## Your goal
All lines containing the string "cubic" must be copied from the entries.

[Saved entries]
PET-OMAD-S (machine-learned potential) gives tetragonal Pt3RuSi4Zr2 (P-4m2, tetragonal) a bulk modulus of 185 GPa.
GGA-PBEsol gives cubic As4Si3 (P-43m, cubic) a bulk modulus of 64 GPa.
SevenNet-l3i5 (machine-learned potential) gives cubic CdNi2Sc (Fm-3m, cubic) (lattice fixed to that of ScPd2Cd) a bulk modulus of 51 GPa.
GGA-PBEsol predicts that hexagonal AsSc (P6_3/mmc, hexagonal) (lattice fixed to that of ScSb) has a bulk modulus of 36 GPa.
LDA predicts that cubic Al2Ni (Fm-3m, cubic) has a bulk modulus of 130 GPa.
GGA-PBEsol gives orthorhombic Mo2NbSi2Zr (Pmn2_1, orthorhombic) a bulk modulus of 209 GPa.
HSE06 predicts that TaPd2Au (I4/mmm) (on the lattice of TaPd2Cu) has a bulk modulus of 325 GPa.
GGA-PBEsol predicts that cementite-type CCr3 has a bulk modulus of 316 GPa.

We ran DFT-PBEsol on Sb_Sn (site 3 of 4) in trigonal Sn4Ge11Si (space group P3m1) (substituted fraction x = 1/12) and found that its electronic DOS in a window of about ±0.4 eV centered on the Fermi energy is 0.212 states/eV per atom.
We ran DFT-HSE06 on Co substituting for Rh in Ti5Rh3 (space group Im-3m) (1 in 12) and found that its electronic DOS in a window of about ±0.4 eV centered on the Fermi energy is 0.846 states/eV per atom.
When the orthorhombic Sc5SbSe4(100) surface (space group Immm) (film thickness 11.0 Å) is calculated with DFT-HSE06, the vacuum work function is 3.2 eV.
When the orthorhombic Ba2TiS3Se(010) surface (space group Immm) (film thickness 9.8 Å) is calculated with DFT-PBEsol, the surface energy per unit area is 0.4 J/m^2.
When tetragonal Cd3Zn2Te5 (space group I-4m2) is calculated with DFT-HSE06, the a is 4.511 Å, the c-axis lattice parameter is 32.16 Å, the volumetric mass density is 5.614 g/cm³, the mean nearest-neighbor separation is 2.743 Å and the minimum distance between any two atoms is 2.689 Å.
We ran DFT-PBEsol on the (10-11) surface of hexagonal La2O3 (space group P-3m1) (11.8 Å film) and found that its ionization energy is 2.2 eV.
When the hexagonal ScCo6Ge4Si2(10-11) surface (space group P6/mmm) (film thickness 3.7 Å) is calculated with DFT-r2SCAN, the electronic DOS in a window of about ±0.2 eV centered on the Fermi energy is 0.752 states/eV per atom.
We ran DFT-r2SCAN on In substituting for Sn in WSnO4 (space group P213) (1 in 4) and found that its a is 7.308 Å, its avg. dopant–NN distance (3 neighbors) is 2.211 Å and its volumetric strain based on volume per atom is -1.672 %.
When hexagonal NdPtIn (space group P-62m) is calculated with DFT-PBEsol, the theoretical band gap is 0.0 eV.
When a sheet of CoC4N2H4Cl2 (space group Cmmm) (2 layers) is calculated with rVV10, the maximum site-projected spin moment is 0.877 μ_B.
When Ta3VN3 (space group Fmm2) is calculated with PET-OMat-S (machine-learned potential), the volume is 11 Å³ per atom.
When Cl_Te (site 2 of 3) in monoclinic HgZn5Se3Te3 (space group Cm) (substituted fraction x = 1/9) is calculated with r2SCAN+D3(BJ)-ATM (remark: doubtful), the substitution energy is 0.3 eV.
We ran optB88-vdW on Pd_Al (6-fold site) in δ-Al3Ni2 (space group P-3m1) (substituted fraction x = 1/18) (remark: doubtful: it includes the strain energy of another functional's geometry) and found that its substitution energy is 1.4 eV.
When orthorhombic MnRh6Cd4In (space group Amm2) is calculated with PET-OMat-S (machine-learned potential), the volume is 16 Å³ per atom.
When orthorhombic HfPtGe (space group Pnma) is calculated with DFT-r2SCAN, the a is 6.629 Å, the lattice parameter b is 3.966 Å and the c-axis lattice parameter is 7.664 Å. As measured, it has a = 6.604, b = 3.952, c = 7.63 Å (X-ray diffraction, on the paper's own axes).
When tetragonal V2CoRu (space group P4/mmm) is calculated with DFT-PBEsol, the volume is 12 Å³ per atom.
When monoclinic Rb2BaCd2Se3S (space group Cm) is calculated with PET-MAD-S 1.6 (machine-learned potential) (remark: doubtful: the cell and its end members may not have kept one structure), the alloy formation enthalpy from the C2/m parent compounds Rb2BaCd2Se4 and Rb2BaCd2S4 is 6.424 meV per atom.
When Y_Pt in trigonal Pt2Al3 (space group P-3m1) (substituted fraction x = 1/12) is calculated with DFT-r2SCAN, the electronic DOS in a window of about ±0.4 eV centered on the Fermi energy is 0.190 states/eV per atom.
We ran DFT-r2SCAN on triclinic Pb4Cd3SeTe6 (space group P-1) and found that its a is 4.465 Å, its lattice parameter b is 7.698 Å and its c-axis lattice parameter is 13.28 Å.
We ran DFT-PBEsol on V substituting for Zr in ZrTi2NiSi4 (space group Pm) (1 in 4) and found that its substitution energy is 1.1 eV.
When C_N (site 1 of 7) in orthorhombic Ta3Nb4N7 (space group Amm2) (14.3% C-doped) is calculated with DFT-HSE06, the electronic DOS in a window of about ±0.4 eV centered on the Fermi energy is 0.202 states/eV per atom.
When the monoclinic CdC4N2H4Cl2(100) surface (space group C2/m) (film thickness 17.3 Å) is calculated with DFT-HSE06, the theoretical minimum vertical band gap is 4.016 eV.
We ran r2SCAN+SOC on monoclinic Au8CdCu5Zn2 (space group Cm) (two solute atoms far from each other) and found that its electronic DOS in a window of about ±0.4 eV centered on the Fermi energy is 0.277 states/eV per atom.
We ran MACE-MPA-0 (machine-learned potential) on triclinic AgAuHgO4 (space group P-1) and found that its shear sound speed (polycrystalline) is 1.705 km s⁻¹ and its Debye temperature from elastic wave velocities is 237.8 K.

First-principles data

We ran DFT-PBE on a 2D slab of Al₅Ga₃Te₄Se₄ (remark: doubtful: it includes the strain energy of another functional's geometry) and found that its energy of mixing from Ga2TeSe and Al2TeSe as such sheets is -17.80 meV/atom.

## Task output
GGA-PBEsol gives cubic As4Si3 (P-43m, cubic) a bulk modulus of 64 GPa.
SevenNet-l3i5 (machine-learned potential) gives cubic CdNi2Sc (Fm-3m, cubic) (lattice fixed to that of ScPd2Cd) a bulk modulus of 51 GPa.
LDA predicts that cubic Al2Ni (Fm-3m, cubic) has a bulk modulus of 130 GPa.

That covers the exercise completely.